### The task
Please read the article below on Horizon Power's microgrid trials and state how many participants with PV systems in Carnarvon took part.

Horizon Power is in the final stage of a three-year microgrid trial in Carnarvon, Western Australia. This ground-breaking work aims at better understanding the effects of renewable energy generation and network connected battery systems and explores options for visibility and control of distributed energy resources (DERs). The results are fascinating.

Typically, Horizon Power’s portfolio of systems are relatively small and geographically isolated microgrids. Renewable energy generation is growing to become one of the largest generators on many of these microgrids, which presents increasing risk in the form of renewable energy variability.

The Carnarvon microgrid trials, which started in 2018, work to address these challenges by exploring options to better integrate DERs in regional and remote community microgrids. The intent is to provide data-driven understanding of the impact of weather, particularly cloud events, on the power system and how to leverage visibility and control of DERs to manage the potential of high DER penetration.

Weather impact on solar generation

82 participants with PV systems in Carnarvon in Western Australia took part in the trials. The PV power output on these 82 premises were metered separately to gather data about the true loads that have been masked by PV for over a decade.

### Data supplied
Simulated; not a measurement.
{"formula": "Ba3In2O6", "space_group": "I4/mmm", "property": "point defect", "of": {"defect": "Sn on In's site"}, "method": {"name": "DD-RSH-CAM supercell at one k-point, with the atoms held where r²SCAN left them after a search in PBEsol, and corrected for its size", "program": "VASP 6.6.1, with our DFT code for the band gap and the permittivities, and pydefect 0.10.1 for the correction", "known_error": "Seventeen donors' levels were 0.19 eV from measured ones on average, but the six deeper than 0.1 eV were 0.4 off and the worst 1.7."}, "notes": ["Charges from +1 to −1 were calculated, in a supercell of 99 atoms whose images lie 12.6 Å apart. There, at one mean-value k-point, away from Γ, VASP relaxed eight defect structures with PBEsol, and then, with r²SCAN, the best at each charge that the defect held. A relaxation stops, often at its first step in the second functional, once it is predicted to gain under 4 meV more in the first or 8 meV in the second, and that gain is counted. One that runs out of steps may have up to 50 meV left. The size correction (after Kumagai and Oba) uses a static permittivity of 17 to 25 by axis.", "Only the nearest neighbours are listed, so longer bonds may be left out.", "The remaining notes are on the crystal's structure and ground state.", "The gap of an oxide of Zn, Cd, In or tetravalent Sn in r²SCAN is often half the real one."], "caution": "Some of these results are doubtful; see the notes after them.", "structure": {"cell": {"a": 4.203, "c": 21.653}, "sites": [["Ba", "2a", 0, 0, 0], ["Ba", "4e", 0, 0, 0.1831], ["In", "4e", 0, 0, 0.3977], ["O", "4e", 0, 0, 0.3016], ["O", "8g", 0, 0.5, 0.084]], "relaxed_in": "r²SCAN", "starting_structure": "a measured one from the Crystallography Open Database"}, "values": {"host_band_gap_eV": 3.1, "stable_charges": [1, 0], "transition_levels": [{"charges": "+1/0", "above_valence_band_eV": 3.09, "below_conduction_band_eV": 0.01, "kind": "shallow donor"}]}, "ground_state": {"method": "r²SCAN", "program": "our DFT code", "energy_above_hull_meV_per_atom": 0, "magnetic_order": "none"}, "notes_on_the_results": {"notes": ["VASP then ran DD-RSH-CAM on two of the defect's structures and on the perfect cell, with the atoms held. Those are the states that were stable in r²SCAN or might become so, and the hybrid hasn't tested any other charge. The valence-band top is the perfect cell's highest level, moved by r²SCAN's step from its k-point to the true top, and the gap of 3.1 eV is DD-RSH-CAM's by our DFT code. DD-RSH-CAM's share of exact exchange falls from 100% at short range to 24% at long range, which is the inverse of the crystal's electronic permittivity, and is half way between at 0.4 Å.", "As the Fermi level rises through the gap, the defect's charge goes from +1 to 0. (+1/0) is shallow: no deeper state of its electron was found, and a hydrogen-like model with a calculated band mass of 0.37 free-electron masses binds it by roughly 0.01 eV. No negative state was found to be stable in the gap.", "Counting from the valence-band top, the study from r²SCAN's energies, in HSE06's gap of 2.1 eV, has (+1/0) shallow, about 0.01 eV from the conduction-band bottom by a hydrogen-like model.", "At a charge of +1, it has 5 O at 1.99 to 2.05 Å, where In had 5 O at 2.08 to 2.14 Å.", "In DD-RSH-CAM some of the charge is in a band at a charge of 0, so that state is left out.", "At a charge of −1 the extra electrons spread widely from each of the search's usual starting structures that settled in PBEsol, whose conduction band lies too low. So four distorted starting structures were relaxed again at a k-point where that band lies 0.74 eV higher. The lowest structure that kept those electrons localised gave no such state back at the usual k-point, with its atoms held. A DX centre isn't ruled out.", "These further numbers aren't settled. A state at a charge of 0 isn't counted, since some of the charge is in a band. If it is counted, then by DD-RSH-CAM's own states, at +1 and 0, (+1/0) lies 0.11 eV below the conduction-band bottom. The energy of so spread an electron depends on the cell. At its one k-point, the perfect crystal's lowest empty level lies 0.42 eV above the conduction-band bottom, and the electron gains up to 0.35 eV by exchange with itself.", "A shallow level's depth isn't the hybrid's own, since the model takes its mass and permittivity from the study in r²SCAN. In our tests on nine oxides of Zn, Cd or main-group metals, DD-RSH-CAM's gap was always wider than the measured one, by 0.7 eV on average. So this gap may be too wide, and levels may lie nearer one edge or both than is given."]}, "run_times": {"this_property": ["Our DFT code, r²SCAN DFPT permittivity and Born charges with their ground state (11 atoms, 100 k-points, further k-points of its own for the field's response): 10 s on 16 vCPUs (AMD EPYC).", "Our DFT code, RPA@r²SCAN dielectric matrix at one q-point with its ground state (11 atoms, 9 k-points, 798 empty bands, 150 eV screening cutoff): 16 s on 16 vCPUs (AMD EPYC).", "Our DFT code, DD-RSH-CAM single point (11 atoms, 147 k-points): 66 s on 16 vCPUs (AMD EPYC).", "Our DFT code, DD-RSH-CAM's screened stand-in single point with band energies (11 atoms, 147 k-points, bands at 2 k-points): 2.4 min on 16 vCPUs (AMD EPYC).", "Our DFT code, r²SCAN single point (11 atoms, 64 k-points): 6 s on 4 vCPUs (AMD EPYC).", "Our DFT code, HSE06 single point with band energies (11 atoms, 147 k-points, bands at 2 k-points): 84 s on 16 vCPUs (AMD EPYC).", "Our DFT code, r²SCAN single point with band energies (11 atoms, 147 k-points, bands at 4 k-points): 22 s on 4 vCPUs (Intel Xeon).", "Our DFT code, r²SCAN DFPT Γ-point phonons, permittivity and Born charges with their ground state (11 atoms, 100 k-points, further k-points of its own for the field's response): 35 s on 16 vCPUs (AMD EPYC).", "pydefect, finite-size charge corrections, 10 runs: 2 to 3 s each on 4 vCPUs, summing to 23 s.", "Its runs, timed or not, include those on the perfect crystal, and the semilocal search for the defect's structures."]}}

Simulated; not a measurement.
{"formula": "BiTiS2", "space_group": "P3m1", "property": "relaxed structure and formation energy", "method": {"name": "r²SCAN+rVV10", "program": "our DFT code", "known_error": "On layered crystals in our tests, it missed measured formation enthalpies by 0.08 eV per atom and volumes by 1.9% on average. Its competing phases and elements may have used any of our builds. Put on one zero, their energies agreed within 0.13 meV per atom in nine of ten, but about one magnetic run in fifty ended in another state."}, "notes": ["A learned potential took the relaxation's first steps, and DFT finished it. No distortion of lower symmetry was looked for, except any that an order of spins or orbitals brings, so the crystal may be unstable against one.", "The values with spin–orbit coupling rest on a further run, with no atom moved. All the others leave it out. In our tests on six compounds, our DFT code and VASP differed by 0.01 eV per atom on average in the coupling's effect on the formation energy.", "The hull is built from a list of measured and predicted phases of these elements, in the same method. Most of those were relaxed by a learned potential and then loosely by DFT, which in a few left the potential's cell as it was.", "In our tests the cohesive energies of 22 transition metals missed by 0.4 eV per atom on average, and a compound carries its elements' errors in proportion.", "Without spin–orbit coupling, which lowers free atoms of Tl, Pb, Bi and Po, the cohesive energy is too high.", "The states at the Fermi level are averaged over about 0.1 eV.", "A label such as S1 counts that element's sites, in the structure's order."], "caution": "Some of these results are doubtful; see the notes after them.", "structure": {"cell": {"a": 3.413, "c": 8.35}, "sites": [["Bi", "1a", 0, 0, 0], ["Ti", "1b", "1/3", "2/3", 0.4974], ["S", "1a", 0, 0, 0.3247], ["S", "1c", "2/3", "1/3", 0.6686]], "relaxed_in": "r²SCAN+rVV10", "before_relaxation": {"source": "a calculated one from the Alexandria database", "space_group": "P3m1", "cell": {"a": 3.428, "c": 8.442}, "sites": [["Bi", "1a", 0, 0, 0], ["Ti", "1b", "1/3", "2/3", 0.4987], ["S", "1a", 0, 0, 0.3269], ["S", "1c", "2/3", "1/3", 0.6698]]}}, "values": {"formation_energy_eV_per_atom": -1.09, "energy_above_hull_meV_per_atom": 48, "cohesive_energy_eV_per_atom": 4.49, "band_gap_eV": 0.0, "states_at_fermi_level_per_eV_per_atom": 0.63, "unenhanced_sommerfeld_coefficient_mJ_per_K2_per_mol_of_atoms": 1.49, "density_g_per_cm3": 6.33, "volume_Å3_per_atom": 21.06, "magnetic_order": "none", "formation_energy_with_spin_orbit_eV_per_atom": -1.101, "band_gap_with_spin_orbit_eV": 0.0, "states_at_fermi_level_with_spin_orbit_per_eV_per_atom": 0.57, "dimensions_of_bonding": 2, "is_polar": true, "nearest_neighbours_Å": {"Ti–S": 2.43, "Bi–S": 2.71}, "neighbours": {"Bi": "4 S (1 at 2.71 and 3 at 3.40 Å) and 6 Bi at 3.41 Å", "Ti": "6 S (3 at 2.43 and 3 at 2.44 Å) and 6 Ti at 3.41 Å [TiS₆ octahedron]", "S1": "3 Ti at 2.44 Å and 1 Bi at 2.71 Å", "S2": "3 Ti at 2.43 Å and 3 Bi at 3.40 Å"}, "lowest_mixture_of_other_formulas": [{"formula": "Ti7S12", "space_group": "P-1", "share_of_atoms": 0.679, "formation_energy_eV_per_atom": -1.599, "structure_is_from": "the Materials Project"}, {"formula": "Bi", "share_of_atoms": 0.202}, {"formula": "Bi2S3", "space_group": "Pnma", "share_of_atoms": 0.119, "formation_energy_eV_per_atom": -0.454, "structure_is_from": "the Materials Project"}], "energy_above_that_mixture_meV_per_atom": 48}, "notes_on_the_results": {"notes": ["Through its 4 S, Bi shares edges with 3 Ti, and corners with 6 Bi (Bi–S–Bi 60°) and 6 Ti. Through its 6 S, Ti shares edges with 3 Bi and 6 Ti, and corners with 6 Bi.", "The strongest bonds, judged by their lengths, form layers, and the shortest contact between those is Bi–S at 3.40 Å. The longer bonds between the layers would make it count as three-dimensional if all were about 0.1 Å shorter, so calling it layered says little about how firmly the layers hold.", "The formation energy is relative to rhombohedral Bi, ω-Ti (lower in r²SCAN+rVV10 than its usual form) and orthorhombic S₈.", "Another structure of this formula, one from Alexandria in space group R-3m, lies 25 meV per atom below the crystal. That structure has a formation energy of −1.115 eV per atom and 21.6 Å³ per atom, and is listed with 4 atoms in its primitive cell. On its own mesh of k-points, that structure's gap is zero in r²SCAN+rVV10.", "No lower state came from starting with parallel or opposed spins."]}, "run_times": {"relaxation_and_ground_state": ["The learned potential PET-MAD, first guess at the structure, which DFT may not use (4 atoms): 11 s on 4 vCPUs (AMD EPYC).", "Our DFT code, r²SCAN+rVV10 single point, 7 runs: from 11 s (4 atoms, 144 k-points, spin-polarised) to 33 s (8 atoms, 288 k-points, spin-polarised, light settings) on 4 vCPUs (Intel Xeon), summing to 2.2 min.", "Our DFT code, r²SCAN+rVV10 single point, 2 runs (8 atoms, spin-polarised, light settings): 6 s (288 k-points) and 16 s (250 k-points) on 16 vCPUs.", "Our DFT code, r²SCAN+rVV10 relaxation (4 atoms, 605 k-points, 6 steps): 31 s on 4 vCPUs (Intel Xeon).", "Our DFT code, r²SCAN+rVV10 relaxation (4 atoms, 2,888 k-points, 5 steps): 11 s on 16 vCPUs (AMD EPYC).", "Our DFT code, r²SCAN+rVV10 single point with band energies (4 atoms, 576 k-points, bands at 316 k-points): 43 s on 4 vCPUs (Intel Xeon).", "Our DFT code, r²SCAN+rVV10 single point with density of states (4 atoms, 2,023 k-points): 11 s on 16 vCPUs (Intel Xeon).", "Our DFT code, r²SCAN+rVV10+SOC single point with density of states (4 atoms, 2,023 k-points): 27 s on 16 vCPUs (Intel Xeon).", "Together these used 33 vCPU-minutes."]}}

==

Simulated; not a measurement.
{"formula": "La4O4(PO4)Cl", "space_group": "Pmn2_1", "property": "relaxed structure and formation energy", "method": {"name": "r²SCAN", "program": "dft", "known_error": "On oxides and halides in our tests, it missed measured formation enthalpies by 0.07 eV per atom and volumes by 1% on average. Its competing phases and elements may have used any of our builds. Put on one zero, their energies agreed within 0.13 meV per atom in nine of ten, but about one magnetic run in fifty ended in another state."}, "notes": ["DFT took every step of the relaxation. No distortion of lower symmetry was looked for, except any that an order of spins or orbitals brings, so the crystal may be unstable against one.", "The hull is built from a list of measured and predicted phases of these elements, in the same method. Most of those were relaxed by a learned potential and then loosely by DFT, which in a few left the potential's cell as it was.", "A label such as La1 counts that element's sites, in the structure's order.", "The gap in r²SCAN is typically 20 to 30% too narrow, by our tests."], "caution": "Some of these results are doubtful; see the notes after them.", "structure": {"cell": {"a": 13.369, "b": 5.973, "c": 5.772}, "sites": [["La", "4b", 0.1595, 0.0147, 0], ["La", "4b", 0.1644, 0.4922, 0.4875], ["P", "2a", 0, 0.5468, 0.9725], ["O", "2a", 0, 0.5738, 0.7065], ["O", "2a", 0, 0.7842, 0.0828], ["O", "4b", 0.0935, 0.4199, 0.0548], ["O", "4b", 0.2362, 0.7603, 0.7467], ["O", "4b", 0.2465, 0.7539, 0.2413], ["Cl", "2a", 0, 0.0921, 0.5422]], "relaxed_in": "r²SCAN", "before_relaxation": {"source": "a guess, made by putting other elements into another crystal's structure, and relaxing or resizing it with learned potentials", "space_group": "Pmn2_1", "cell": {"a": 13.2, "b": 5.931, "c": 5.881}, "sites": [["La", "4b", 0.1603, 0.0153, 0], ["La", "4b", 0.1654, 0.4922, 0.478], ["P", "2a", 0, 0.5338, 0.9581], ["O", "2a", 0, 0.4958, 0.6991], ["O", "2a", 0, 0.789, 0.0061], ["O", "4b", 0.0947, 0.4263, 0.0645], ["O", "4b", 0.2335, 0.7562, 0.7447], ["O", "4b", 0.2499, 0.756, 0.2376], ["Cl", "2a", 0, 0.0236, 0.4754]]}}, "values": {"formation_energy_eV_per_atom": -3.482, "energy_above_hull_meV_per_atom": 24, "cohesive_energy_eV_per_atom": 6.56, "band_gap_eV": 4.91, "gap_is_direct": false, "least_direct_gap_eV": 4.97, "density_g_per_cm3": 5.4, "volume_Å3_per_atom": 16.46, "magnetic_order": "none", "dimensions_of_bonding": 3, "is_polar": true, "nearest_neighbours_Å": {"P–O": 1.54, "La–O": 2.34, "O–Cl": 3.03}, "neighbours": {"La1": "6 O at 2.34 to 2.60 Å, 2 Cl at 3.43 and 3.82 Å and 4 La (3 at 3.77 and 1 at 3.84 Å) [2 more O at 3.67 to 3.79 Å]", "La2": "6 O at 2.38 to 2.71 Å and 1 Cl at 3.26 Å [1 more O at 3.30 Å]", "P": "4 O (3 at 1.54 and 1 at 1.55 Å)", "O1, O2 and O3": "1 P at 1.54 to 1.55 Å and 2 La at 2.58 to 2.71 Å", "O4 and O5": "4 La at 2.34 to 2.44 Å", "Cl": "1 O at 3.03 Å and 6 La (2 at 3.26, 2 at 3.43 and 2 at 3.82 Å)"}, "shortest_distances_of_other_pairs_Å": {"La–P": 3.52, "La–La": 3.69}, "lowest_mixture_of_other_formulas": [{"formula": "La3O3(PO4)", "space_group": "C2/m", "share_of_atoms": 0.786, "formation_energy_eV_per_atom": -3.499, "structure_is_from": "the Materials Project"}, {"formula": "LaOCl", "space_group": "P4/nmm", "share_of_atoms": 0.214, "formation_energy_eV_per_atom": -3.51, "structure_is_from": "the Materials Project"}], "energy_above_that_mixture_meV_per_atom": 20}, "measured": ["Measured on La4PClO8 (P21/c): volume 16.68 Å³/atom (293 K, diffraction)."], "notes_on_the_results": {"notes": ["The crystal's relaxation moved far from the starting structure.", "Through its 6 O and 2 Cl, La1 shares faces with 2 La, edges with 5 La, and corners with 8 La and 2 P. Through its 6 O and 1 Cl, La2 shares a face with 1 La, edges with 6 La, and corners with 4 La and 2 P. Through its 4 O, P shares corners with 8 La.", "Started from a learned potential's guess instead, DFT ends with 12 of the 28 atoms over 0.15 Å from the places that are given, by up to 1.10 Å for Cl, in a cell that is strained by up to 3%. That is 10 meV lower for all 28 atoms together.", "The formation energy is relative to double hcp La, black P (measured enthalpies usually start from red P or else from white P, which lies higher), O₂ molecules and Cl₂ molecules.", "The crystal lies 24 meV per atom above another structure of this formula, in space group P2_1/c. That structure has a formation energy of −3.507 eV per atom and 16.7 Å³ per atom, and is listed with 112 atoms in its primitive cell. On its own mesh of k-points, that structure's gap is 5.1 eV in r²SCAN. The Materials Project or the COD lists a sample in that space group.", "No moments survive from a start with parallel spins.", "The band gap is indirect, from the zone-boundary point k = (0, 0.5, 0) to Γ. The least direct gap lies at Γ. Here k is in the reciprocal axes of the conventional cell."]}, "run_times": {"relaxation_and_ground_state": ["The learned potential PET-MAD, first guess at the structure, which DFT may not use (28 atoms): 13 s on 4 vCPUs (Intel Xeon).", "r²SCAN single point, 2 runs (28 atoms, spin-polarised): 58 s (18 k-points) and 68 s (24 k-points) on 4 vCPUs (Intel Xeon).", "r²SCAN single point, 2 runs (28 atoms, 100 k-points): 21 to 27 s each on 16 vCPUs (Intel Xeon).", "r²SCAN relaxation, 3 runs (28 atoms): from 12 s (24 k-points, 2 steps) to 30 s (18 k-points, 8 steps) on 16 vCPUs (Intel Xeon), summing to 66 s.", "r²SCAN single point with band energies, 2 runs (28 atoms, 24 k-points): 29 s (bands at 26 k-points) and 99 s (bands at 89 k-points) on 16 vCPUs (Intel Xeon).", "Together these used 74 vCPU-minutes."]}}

### Solution for this problem
82 participants with PV systems took part.